*Excerpted text*.
>>>>

Hacker News new | ask | show | jobs
by ska 1963 days ago
I suspect the biggest (build time) benefit to most c++ workflows and toolchains was the move to ubiquitous SSD. Prior to that in my experience excepting expensive RAID array dedicated build machines, it was really easy to build a system that would always be IO bound on builds. There of course were tricks to improve things but you still tended to hit that wall unless your CPUs were really under spec.

edit: to be clearer, I'm not thinking of dedicated build machines here (hence RAID comment) but over all impact on dev time by getting local builds a lot faster.

5 comments

SSDs help, but nothing beats core count X clock speed when compiling.

Source code files are relatively small and modern OSes are very good at caching. I ran out of SSD on my build server a while ago and had to use a mechanical HDD. To my surprise, it didn’t impact build times as much as I thought it would.

I did a test a while back where I had a workstation compiling linux with SSD and one with a HDD -- it turns out all the files were cached in the memory (measely 8gb). But for general usage and user experience I would reccomend SSD without any question.

<<<<

*What this task involves*. List every number written in digits in the Hacker News thread on build times and SSDs, together with what each one counts or measures.

*Collected material*.
>>>>

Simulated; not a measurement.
{"formula": "TiTeSe4", "space_group": "C2/m", "property": "band gap under pressure", "method": {"name": "r²SCAN+rVV10, from cells of slightly less and more volume with the shape and atoms relaxed, at 0 K", "program": "dft", "known_error": "In our tests of r²SCAN on nine mostly stiff crystals without moments, the gap's dE/d ln V was on average 1.0 eV from the measured one and its dE/dP 7 meV per GPa, though a soft crystal's error per GPa can be many times that."}, "notes": ["Its molecules, chains or layers are only weakly bound to one another, so the modulus, and any slope per GPa, is rough.", "The slopes leave out spin–orbit coupling, which can change them."], "caution": "The crystal's structure or ground state is in some doubt; see the notes after the results.", "structure": {"cell": {"a": 12.516, "b": 3.731, "c": 6.668, "beta": 99.5}, "sites": [["Ti", "2a", 0, 0, 0], ["Te", "2d", 0, 0.5, 0.5], ["Se", "4i", 0.1273, 0, 0.3449], ["Se", "4i", 0.3795, 0, 0.1154]], "relaxed_in": "r²SCAN+rVV10", "starting_structure": "a calculated one from the Open Quantum Materials Database"}, "values": {"gap_slope_with_pressure_meV_per_GPa": -98.7, "gap_slope_with_log_volume_eV": 2.59, "least_direct_gap_slope_with_log_volume_eV": 1.91, "hydrostatic_bulk_modulus_GPa": 26.3}, "ground_state": {"method": "r²SCAN+rVV10", "program": "dft", "energy_above_hull_meV_per_atom": 32, "band_gap_eV": 0.16, "band_gap_with_spin_orbit_eV": 0.13, "magnetic_order": "none"}, "notes_on_the_results": {"notes": ["With 1% less and more volume (steps of 0.01 in ln V), and the shape and atoms relaxed, the pressure changes by +0.28 and −0.24 GPa, which is a bulk modulus of 26.3 GPa. Each 1% of volume changes a by 0.72%, b by 0.15% and c by 0.11%, and the angles too.", "The r²SCAN+rVV10 gap changes by −28 meV when squeezed and by +24 meV when stretched, so dE/d ln V is 2.59 eV and dE/dP is −98.7 meV per GPa.", "The least direct gap changes by −21 meV when squeezed and by +17 meV when stretched, so its dE/d ln V is 1.91 eV and its dE/dP is −72.7 meV per GPa.", "The remaining notes are on the crystal's structure and ground state.", "The crystal's relaxation began in space group P-1 with 6 atoms in the primitive cell, and ended within 0.03 Å of the higher symmetry of space group C2/m.", "Another structure of this formula, one built by analogy in space group P2/m, lies 6 meV per atom below the crystal.", "In r²SCAN+rVV10, a gap as narrow as this crystal's is often half the real one, or less."]}, "run_times": {"this_property": ["r²SCAN+rVV10 relaxation in a fixed cell, 7 runs (6 atoms, 270 k-points): from 5 s (1 step) to 22 s (4 steps) on 16 vCPUs, summing to 89 s.", "r²SCAN+rVV10 single point with band energies, 3 runs (6 atoms, bands at 216 k-points): from 6 s to 12 s (both of those: 144 k-points) on 16 vCPUs, summing to 29 s.", "Together these used 31 vCPU-minutes."]}}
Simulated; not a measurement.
{"formula": "CuZn3", "space_group": "Pmmn", "property": "plasma frequency and Fermi velocity", "method": {"name": "r²SCAN", "program": "The DFT code and BoltzTraP2 26.3.1", "known_error": "In our tests on 28 metals, its plasma frequencies missed the measured ones by 13% in the median and were mostly too high, most of all in the magnets Fe and FeSn, at 1.7 and 2.6 times the measured."}, "notes": ["BoltzTraP2 interpolated the bands from 6032 irreducible k-points. The sums over the Fermi surface are at 300 K, without spin–orbit coupling. The plasma frequency is Drude's, unscreened. All electrons are taken to have one mean free path λ, which isn't calculated. Correlations that make electrons heavier are left out."], "values": {"plasma_frequency_eV": 8.96, "rms_fermi_velocity_1e5_m_per_s": 13.8, "resistivity_times_mean_free_path_1e-16_ohm_m2": 8.68, "lowest_plasma_frequency_eV": 8.79, "highest_plasma_frequency_eV": 9.05, "resistivity_times_mean_free_path_along_best_axis_1e-16_ohm_m2": 8.52, "resistivity_times_mean_free_path_along_worst_axis_1e-16_ohm_m2": 8.8}, "structure": {"origin_choice": 2, "cell": {"a": 4.232, "b": 5.346, "c": 4.643}, "sites": [["Cu", "2a", 0.25, 0.25, 0.169], ["Zn", "2b", 0.25, 0.75, 0.1564], ["Zn", "4e", 0.25, 0.0012, 0.6684]], "relaxed_in": "r²SCAN", "starting_structure": "a calculated one from the Open Quantum Materials Database"}, "ground_state": {"method": "r²SCAN", "program": "dft", "energy_above_hull_meV_per_atom": 3, "magnetic_order": "none"}, "notes_on_the_results": {"notes": ["The plasma frequency is 9.05 eV along a, 9.02 along b and 8.79 along c, with a root mean square of 8.96. On their own k-mesh, these sums have 0.21 states per eV and atom at the Fermi level.", "The resistivity times λ is 8.52 × 10⁻¹⁶ Ω m² along b, 8.73 along a and 8.80 along c, with a harmonic mean of 8.68."]}, "run_times": {"this_property": ["r²SCAN single point with band energies (8 atoms, 420 k-points, bands at 128 k-points): 23 s on 4 vCPUs (Intel Xeon).", "r²SCAN single point with band energies, 11 runs (8 atoms, 420 k-points): from 6 s (bands at 320 k-points) to 25 s (bands at 2,010 k-points) on 16 vCPUs, summing to 2.4 min.", "BoltzTraP2, band interpolation and Boltzmann transport, 4 runs (8 atoms, 5 bands): from 7 s (128 irreducible k-points) to 27 s (2,178 irreducible k-points) on 4 vCPUs (AMD EPYC), summing to 51 s.", "BoltzTraP2, band interpolation and Boltzmann transport (8 atoms, 5 bands, 6,032 irreducible k-points): 1.9 min on 32 vCPUs (AMD EPYC).", "Together these used 1.8 vCPU-hours."]}}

<<<<

*Answer area*.
- 1963: the days since ska's post
- 5: the comments
- 8: the gigabytes of memory ("8gb") in which all the files were cached